Basting is “anointing” food that you are roasting with a liquid, usually the drippings off of the meat. It’s a relatively new cooking habit, not an old one: people just didn’t have ovens in which they could put roasting pans, which let the juices accumulate to be used for basting. Instead, they would have cooked meat on a spit over a fire, or boiled it so as not to lose any goodness of the meat into the fire.
Basting probably mostly came about because many people developed the habit, partly inspired by the Joy of Cooking, of roasting with water in the pan, and covering the meat with tin foil or the top of the roasting pan to keep the moisture in. Cooked like this, the meat, especially fowl, wouldn’t brown properly. The chicken and turkey skin would look white. Basting it with hot fat would help to brown it.
Basting does not help to keep the meat moister inside. The fat you baste a turkey with just runs right off, back into the pan.

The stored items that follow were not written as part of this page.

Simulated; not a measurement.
{"formula": "TiSe", "space_group": "P6_3/mmc", "property": "phonon-limited electrical resistivity", "method": {"name": "An attempt at harmonic phonons and their coupling to the electrons by linear response in r²SCAN, without spin–orbit coupling", "program": "dft", "known_error": "In our tests, several metals that have been made had an imaginary phonon in PBEsol, and of the 48 that didn't, three had one in r²SCAN."}, "notes": ["The run wasn't on the structure given, but on the one to which it relaxes again in r²SCAN without moments.", "The remaining notes are on the crystal's structure and ground state.", "A real form can lie above another if it is made at high pressure or temperature. DFT can also misrank two forms, as r²SCAN puts rutile above anatase, and hcp Co above bcc.", "A non-collinear magnetic order, of which none was calculated, may be lower.", "Without a U, r²SCAN can turn an insulating sulfide or selenide with moments into a metal, as r²SCAN did GaV₄S₈ in our tests, though most such metals had no gap in HSE06 either."], "caution": "The crystal's structure or ground state is in some doubt; see the notes after the results.", "structure": {"cell": {"a": 3.549, "c": 6.62}, "sites": [["Ti", "2a", 0, 0, 0], ["Se", "2c", "1/3", "2/3", 0.25]], "relaxed_in": "r²SCAN", "starting_structure": "a measured one from the Crystallography Open Database"}, "values": {"resistivity_300K_microohm_cm": null}, "ground_state": {"method": "r²SCAN", "program": "dft", "energy_above_hull_meV_per_atom": 34, "magnetic_order": "antiferromagnetic"}, "notes_on_the_results": {"notes": ["No value is given. The ground state has moments, which a run in PBEsol didn't keep, and this calculation is of the crystal without them.", "In r²SCAN it has an imaginary harmonic phonon, of 7.0i meV at q = (0.5, 0, 0) in the reciprocal axes of the cell that is given. The crystal may distort, or be held by its atoms' own motion, or the functional may be wrong. In that phonon, Ti has 81% of the atoms' mean square displacement and Se 19%. That displacement is 80% in the plane of a and b and 20% along c. Of the mean square motion between Ti and its nearest neighbours (Se), 5% is along the bonds and the rest across them. The run stops at the first phonon past about 2.5i meV, so any that it hadn't reached may be more strongly imaginary.", "The remaining notes are on the crystal's structure and ground state.", "Its volume ends 6% larger and its cell's c ends 6% longer than in the measured structure from which it began, which is beyond the usual error.", "The crystal lies 34 meV per atom above another structure of this formula, one built by analogy with a form of TiS, in space group P-6m2.", "Only some starts reach its moments, and DFT often gives such a metal moments that the real one lacks, so this one's may not be real.", "In its magnetic order, a distortion strains the crystal by up to 0.4%, which is averaged out in the structure that is given."]}, "run_times": {"this_property": ["r²SCAN single point (4 atoms, 196 k-points): 6 s on 4 vCPUs (AMD EPYC).", "r²SCAN relaxation (4 atoms, 726 k-points, 6 steps): 13 s on 4 vCPUs (AMD EPYC).", "r²SCAN relaxation (4 atoms, 3,610 k-points, 3 steps): 7 s on 16 vCPUs (AMD EPYC).", "r²SCAN DFPT electron–phonon coupling with its ground state, Boltzmann resistivity and Eliashberg equations, stopped early after an imaginary phonon (4 atoms, 256 k-points, 32-point q-mesh): 3.5 min on 16 vCPUs (AMD EPYC).", "Together these used 59 vCPU-minutes."]}}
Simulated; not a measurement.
{"formula": "Ni(BF4)F", "space_group": "C2/c", "property": "band gap and magnetic moments under pressure", "method": {"name": "r²SCAN+U (U = 2.4 eV on Ni), from cells of slightly less and more volume with the shape and atoms relaxed, at 0 K", "program": "dft", "known_error": "In our tests of r²SCAN on nine mostly stiff crystals without moments, the gap's dE/d ln V was on average 1.0 eV from the measured one and its dE/dP 7 meV per GPa, though a soft crystal's error per GPa can be many times that, and those tests say nothing of a magnet's slopes."}, "notes": ["The remaining notes are on the crystal's structure and ground state.", "In our tests on five chlorides and bromides, the gap in r²SCAN with a U was up to 1.5 eV too narrow. We have tested no fluoride, whose gap may be several eV too narrow.", "r²SCAN+U can choose the wrong magnetic order, or give one to a crystal that really has none."], "caution": "Some of these results are doubtful; see the notes after them.", "values": {"gap_slope_with_pressure_meV_per_GPa": 11.8, "gap_slope_with_log_volume_eV": -0.37, "least_direct_gap_slope_with_log_volume_eV": -0.65, "log_moment_slope_with_log_volume": 0.0, "hydrostatic_bulk_modulus_GPa": 31.5}, "structure": {"cell": {"a": 7.348, "b": 7.046, "c": 7.194, "beta": 119.56}, "sites": [["Ni", "4a", 0, 0, 0], ["B", "4e", 0, 0.3945, 0.25], ["F", "4e", 0, 0.9109, 0.25], ["F", "8f", 0.0101, 0.2806, 0.4151], ["F", "8f", 0.177, 0.4895, 0.8315]], "relaxed_in": "r²SCAN+U (U = 2.4 eV on Ni)", "starting_structure": "a calculated one from the Alexandria database"}, "ground_state": {"method": "r²SCAN+U", "program": "dft", "energy_above_hull_meV_per_atom": 0, "band_gap_eV": 4.55, "magnetic_order": "antiferromagnetic"}, "notes_on_the_results": {"notes": ["With 2% less and more volume (steps of 0.02 in ln V), and the shape and atoms relaxed, in the same magnetic order, the pressure changes by +0.70 and −0.57 GPa, which is a bulk modulus of 31.5 GPa. Each 1% of volume changes a by 0.12%, b by 0.73% and c by 0.10%, and the angles too.", "The r²SCAN+U gap changes by +6 meV when squeezed and by −9 meV when stretched, so dE/d ln V is −0.37 eV and dE/dP is 11.8 meV per GPa.", "The least direct gap changes by +13 meV when squeezed and by −13 meV when stretched, so its dE/d ln V is −0.65 eV and its dE/dP is 20.6 meV per GPa.", "The integral of the spin density's size, which is 0.28 μB per atom, changes by +0.01% when squeezed and by −0.01% when stretched, so d ln m/d ln V is 0.00.", "A slope of under 1 eV in the volume is within the method's error, so even its sign is unsure."]}, "run_times": {"this_property": ["r²SCAN+U relaxation in a fixed cell, 9 runs (14 atoms, 243 k-points, spin-polarised): from 30 s (1 step) to 82 s (5 steps) on 16 vCPUs (AMD EPYC), summing to 8.8 min.", "r²SCAN+U single point with band energies, 3 runs (14 atoms, 243 k-points, spin-polarised): from 27 s (bands at 69 k-points) to 30 s (bands at 71 k-points) on 16 vCPUs (AMD EPYC), summing to 87 s.", "Together these used 2.7 vCPU-hours."]}}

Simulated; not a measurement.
{"formula": "ScMgAuZn", "space_group": "F-43m", "property": "Mössbauer parameters", "of": {"nucleus": "197Au"}, "method": {"name": "r²SCAN", "program": "dft", "known_error": "In our tests on ten salts, and no alloy, its splittings missed the measured ones by 0.4 mm/s on average, and by as much where they were small."}, "notes": ["The parameters are for atoms at rest. They are calculated with harder PAW data than usual. Velocities are for the γ ray of 77.3 keV.", "The line was fitted to shifts from −1.47 to +2.45 mm/s, so one outside that range may be further off.", "The values leave out spin–orbit coupling."], "structure": {"cell": {"a": 6.588}, "sites": [["Sc", "4a", 0, 0, 0], ["Mg", "4b", 0.5, 0.5, 0.5], ["Au", "4c", 0.25, 0.25, 0.25], ["Zn", "4d", 0.75, 0.75, 0.75]], "relaxed_in": "r²SCAN", "starting_structure": "a calculated one from the Alexandria database"}, "values": {"sites": {"Au": {"isomer_shift_mm_per_s": null, "quadrupole_splitting_mm_per_s": 0}}}, "ground_state": {"method": "r²SCAN", "program": "dft", "energy_above_hull_meV_per_atom": 0, "magnetic_order": "none"}, "notes_on_the_results": {"notes": ["At Au the isomer shift comes out as +5.34 mm/s.", "By Löwdin's projections, Au's d orbitals hold 9.68 electrons. These counts move charge from anions to cations, so they compare only between sites with like neighbours, and to about 0.03 electron.", "The isomer shift is against a source in Pt, from the density at the nucleus by a straight line that is fitted to the measured shifts of 12 sites. It misses those by nearly a fifth of their range, so the shift isn't given as a value."]}, "run_times": {"this_property": ["r²SCAN single point with electric field gradients, 2 runs (4 atoms, 800 eV cutoff): 37 s (18×18×18 k-mesh) and 90 s (24×24×24 k-mesh) on 4 vCPUs (AMD EPYC).", "r²SCAN single point (4 atoms, 14×14×14 k-mesh): 14 s on 4 vCPUs (AMD EPYC).", "Together these used 9.4 vCPU-minutes."]}}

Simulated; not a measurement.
{"formula": "Fe4Ni15Pt", "space_group": "P4/mmm", "property": "magnetic ground state among collinear orders", "method": {"name": "r²SCAN", "program": "dft", "known_error": "On metals of V to Ni other than oxides and halides in our tests, it told rightly whether a magnet has a net moment or is an antiferromagnet in 82 of 96, made strong magnets' net moments 14% too large on average, and gave moments to 13 of 22 that have no magnetic order. Its competing phases and elements may have used any of our builds. Put on one zero, their energies agreed within 0.13 meV per atom in nine of ten, but about one magnetic run in fifty ended in another state."}, "notes": ["The moments are spins alone, and a site's is that within a sphere whose radius is about 0.4 of its atom's shortest bond.", "A label such as Fe1 counts that element's sites, in the structure's order.", "The values with spin–orbit coupling rest on a further run, with no atom moved and the spins started along c. All the others leave it out.", "Moments that are too large can reverse the polarisation's sign, as they do in iron.", "r²SCAN puts the magnetic metals Cr, Fe and Co too low in energy beside many of their compounds, so one that has been made can seem unstable, most of all where that element is among its competing phases.", "In our tests r²SCAN made most magnetic metals' net moments too large, a few by over half. A weak moment can be several times too large, and even a large one may not be real."], "caution": "Some of these results are doubtful; see the notes after them.", "values": {"magnetic_order": "ferromagnetic", "kind_of_order_is_decided_in_this_method": true, "net_moment_μB_per_formula_unit": 23.64, "magnetisation_T": 1.25, "site_moments_μB": {"Fe1": 3.15, "Fe2": 3.2, "Ni1": 0.78, "Ni2": 0.81, "Ni3": 0.83, "Ni4": 0.79, "Ni5": 0.81, "Ni6": 0.81, "Pt": 0.24}, "spin_polarisation_at_fermi_level_percent": -57, "with_spin_orbit": {"sizes_of_spin_moments_μB": {"Fe": 3.15, "Ni": 0.77, "Pt": 0.22}, "net_spin_moment_μB_per_formula_unit": 22.93}, "without_it_on_the_same_k_points": {"sizes_of_spin_moments_μB": {"Fe": 3.15, "Ni": 0.78, "Pt": 0.22}, "net_spin_moment_μB_per_formula_unit": 22.98}, "list_of_orders": [{"order": "parallel spins", "energy_meV_per_magnetic_atom": 0}, {"order": "spins opposed in none of the Fe2–Fe2 pairs at 3.49 Å, none of the Fe1–Fe2 pairs at 3.49 Å, none of the Fe1–Fe1 pairs at 3.54 Å and all at 7.16 Å", "energy_meV_per_magnetic_atom": 8.9}, {"order": "spins opposed in all of the Fe2–Fe2 pairs at 3.49 Å, none of the Fe1–Fe2 pairs at 3.49 Å, none of the Fe1–Fe1 pairs at 3.54 Å and none at 7.16 Å", "energy_meV_per_magnetic_atom": 25}]}, "structure": {"cell": {"a": 3.541, "c": 17.63}, "sites": [["Fe", "2g", 0, 0, 0.203], ["Fe", "2g", 0, 0, 0.4011], ["Ni", "1c", 0.5, 0.5, 0], ["Ni", "2e", 0, 0.5, 0.5], ["Ni", "2h", 0.5, 0.5, 0.204], ["Ni", "2h", 0.5, 0.5, 0.4013], ["Ni", "4i", 0, 0.5, 0.106], ["Ni", "4i", 0, 0.5, 0.3025], ["Pt", "1a", 0, 0, 0]], "relaxed_in": "r²SCAN", "starting_structure": "a calculated one from the Alexandria database"}, "ground_state": {"method": "r²SCAN", "program": "dft", "energy_above_hull_meV_per_atom": 13}, "notes_on_the_results": {"notes": ["By their coarse meshes of k-points, the list's energies can be several meV off.", "The polarisation is averaged over about 0.1 eV, and is negative since it favours the minority spin.", "This is the lowest state found from 27 collinear starts. The list's distances and energies, per Fe or Ni atom, are from rougher runs with fewer k-points, on the structure relaxed from parallel spins. With the two compared states relaxed and with the full k-points, the best other state lies 7.4 meV per Fe or Ni atom higher. The list leaves out further states, from +34 up."]}}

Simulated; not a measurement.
{"formula": "Ag2O", "space_group": "Pn-3m", "property": "infrared spectrum", "method": {"name": "r²SCAN, from the harmonic vibrations at Γ and the Born charges", "program": "dft", "known_error": "In our tests of r²SCAN on 200 measured infrared and Raman lines of 41 crystals, half of the frequencies were within 1.6% and nine in ten within 7%, soft ones worst, but no intensity was compared with a measurement."}, "notes": ["The lines are at their harmonic, transverse frequencies. Stability away from Γ wasn't calculated. Intensities are areas, averaged over directions and for a mole of the formula as it's written. A relative one has the largest as 100, and is null where symmetry forbids the line. Only the main shares of the kinetic energy are given. A line with no motion named may still stretch bonds.", "The remaining notes are on the crystal's structure and ground state.", "r²SCAN puts Cu's and Ag's filled d levels too high, so such a compound's gap is typically 0.8 to 1.5 eV too narrow, and can close."], "caution": "Some of these results are doubtful; see the notes after them.", "values": {"infrared_active_lines": 2, "strongest_line_cm-1": null}, "structure": {"origin_choice": 2, "cell": {"a": 4.757}, "sites": [["Ag", "4b", 0, 0, 0], ["O", "2a", 0.25, 0.25, 0.25]], "relaxed_in": "r²SCAN", "starting_structure": "a measured one from the Crystallography Open Database"}, "measured": ["The measured highest infrared-active phonon that isn't an LO mode is 540 cm⁻¹, at 300 K, by infrared absorption, on a powder in polyethylene (Lan et al., arXiv:1402.3603, 2014).", "A measured frequency includes anharmonicity, which a harmonic one leaves out, and a mode that the measurement doesn't see can lie higher."], "ground_state": {"method": "r²SCAN", "program": "dft", "energy_above_hull_meV_per_atom": 0, "magnetic_order": "none"}, "notes_on_the_results": {"notes": ["In r²SCAN the least direct gap is only 0.24 eV, which is too small for us to rely on the response to a field. So the spectrum's numbers are only as calculated, and none but the number of lines counts as a value.", "By symmetry, the optical modes are T2g, seen in Raman spectra alone; 2T1u, seen in infrared spectra alone; and A2u + Eu + T2u, seen in neither.", "The Born charges, as means over directions and each element's atoms, are 0.82 for Ag and −1.63 for O. A flat surface's strongest phonon polariton, at which the permittivity is −1, lies at 570 cm⁻¹.", "The highest longitudinal wave lies at 574 cm⁻¹."]}, "run_times": {"this_property": ["r²SCAN DFPT Γ-point phonons, permittivity and Born charges with their ground state (6 atoms, 500 k-points, 600-point k-mesh for the field's response in a reduced basis): 83 s on 16 vCPUs (AMD EPYC)."]}}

That being said, it can be useful to baste in the last 15 minutes or so of cooking, especially with fowl, as it does make the skin more flavourful. If you are going to baste, take the roasting pan entirely out of the oven, and close the oven door to keep the heat in, do your basting, then replace in the oven. It’s also far safer this way, as there is no oven door to trip over.
The purpose of basting is to add flavour. But flavour is enough justification on its own.
Don’t use a spoon to baste — you’ll be all day at it. And many brushes are flops. Either the bristles melt if they come into contact with the hot sides of the roasting pans, or they shed out into the pan so that people are picking them out of their food. If you are going to baste, get yourself a turkey baster. As far as basting goes, it’s the only way to fly.
A baster has got a zillion other uses in the kitchen, in making gravy, in extracting a bit of liquid or water when you are cooking something and feel that you’ve overdone it on the liquid.
Basting is also done in barbequing. This is where basting brushes work great. But whatever you do, don’t use the same brush that you used to put a sauce on raw meat that you do to baste meat in the process of being cooked. That will cause contamination of the cooked meat. You need to either get two brushes, or just smear the sauce onto the raw meat with your hands, saving the clean brush for use during cooking.
Again, basting during barbequing or grilling doesn’t really make the meat any moister, but it does get flavour into it, especially because in barbequing you lose the drippings from the meat, and some barbeque sauces are almost works of art as complicated as French sauces. Some people claim that basting during barbequing prevents over-browning, but most people discredit that.
The absolute best way to baste a piece of meat is to put it in the oven right side up. When roasting a joint of meat, such as pork, beef or lamb, that has a layer of fat on one side, cook it fat side up so that as the fat renders the meat will baste itself.
Unfortunately, using bacon strips (streaky or American-style) doesn’t really work with fowl, because then the skin doesn’t brown under them. But you can put bacon or sausage as part of the stuffing inside.